With the promise of winter just around the corner, I want to extend the memories of summer and still warm fall. I want to bring the sunshine back and bask in the warmth of fading summer air. And so I combine the fall flavours of pumpkin and cinnamon and nutmeg and cloves and make these bright little suns to put on a plate. Bathed in sweet golden maple syrup mixed with orange juice, garnished with pecans and walnuts, these ricotta pancakes are thick and soft as pillows, shining with pumpkin colours and spicy ginger. Comforting and cozy.
These pancakes are a mix between traditional American pancakes and Russian farmers cheese cakes. Russian version has farmers cheese, egg (not always) and flour. Resulting batter is very thick and is usually shaped by hand into patties which are then pan fried for much longer than traditional pancakes since they are quite dense and thick. Batter for these pancakes is much thinner than the Russian version, but still thicker than regular pancakes and it doesn’t spread much or bubble on the frying pan or griddle. These Pumpkin Ricotta Pancakes are thick and dense, but still soft with a distinct ricotta flavour. Spices can be reduced or omitted based on taste, as I think I was a bit heavy handed with ginger.
Pumpkin Ricotta Pancakes
makes about 16-18
Pumpkin puree – 3/4 cup
Ricotta – 3/4 cup
Eggs – 2 large
Milk – 1/2 cup
Cinnamon – 1 teaspoon
Ginger – 1/2 teaspoon
Cloves – 1/8 teaspoon
Nutmeg – 1/8 teaspoon
Brown sugar – 3 tablespoons
Quick oats – 1/2 cup
Baking soda – 1/2 teaspoon
Baking powder – 1 1/2 teaspoons
Flour – 1 cup
Oil for the pan
- In a large bowl, mix together pumpkin puree and ricotta until well blended.
- Add eggs, milk and mix well.
- Add the spices and mix.
- Add the rest of the dry ingredients and mix until flour disappears. Do not over mix, it should still be lumpy.
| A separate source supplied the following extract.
Mg-Zn-In compound Mg3Zn2In, film with its surfaces parallel to the (110) planes, with a thickness of about 9 Å, orientation given in the ordered crystal's own axes by PBEsol (remark: doubtful) → average DOS within approximately ±0.2 eV of the Fermi level 0.475 states/eV per atom
Mg-In-Ga compound MgIn2Ga2 (P4/mbm, no. 127), (100)-oriented surface, d_slab = 10.8 Å by BEEF-vdW → average DOS within approximately ±0.2 eV of the Fermi level 0.436 states/eV per atom
Y-Pt-Ag compound YPtAg (Cmcm, no. 63), (010)-oriented surface, d_slab = 19.0 Å by BEEF-vdW → average DOS within approximately ±0.2 eV of the Fermi level 0.452 states/eV per atom
zirconium aluminum oxide Zr3Al2O (P4132, no. 213), (001)-oriented surface, d_slab = 7.3 Å by r²SCAN+rVV10 → average DOS within approximately ±0.2 eV of the Fermi level 0.624 states/eV per atom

- Heat a large pan on medium heat, brush with oil and drop heaping tablespoons of batter onto the pan.
- These pancakes will not bubble. Cook for 3-4 minutes or until the top will get matted and tiny wholes will appear.
- Flip and cook for another 3-4 minutes.
– I love adding quick oats into my pancakes and waffles. I find that they give the batter some bulk and I am able to reduce the amount of flour. 1/2 cup of oats is just enough for them to melt into the batter and they are truly invisible and do not affect texture or taste, but still provide fibre. If you’d like, you can use more flour instead of oats, or just omit oats and adjust milk.
– I made an awesome sauce for these pancakes and I wish I wrote the recipe. I guess I’ll have to repeat it. I used homemade caramelized pecans and walnuts, which I cooked in a mixture of maple syrup and orange juice. The sauce complimented the spices in the pancakes really well.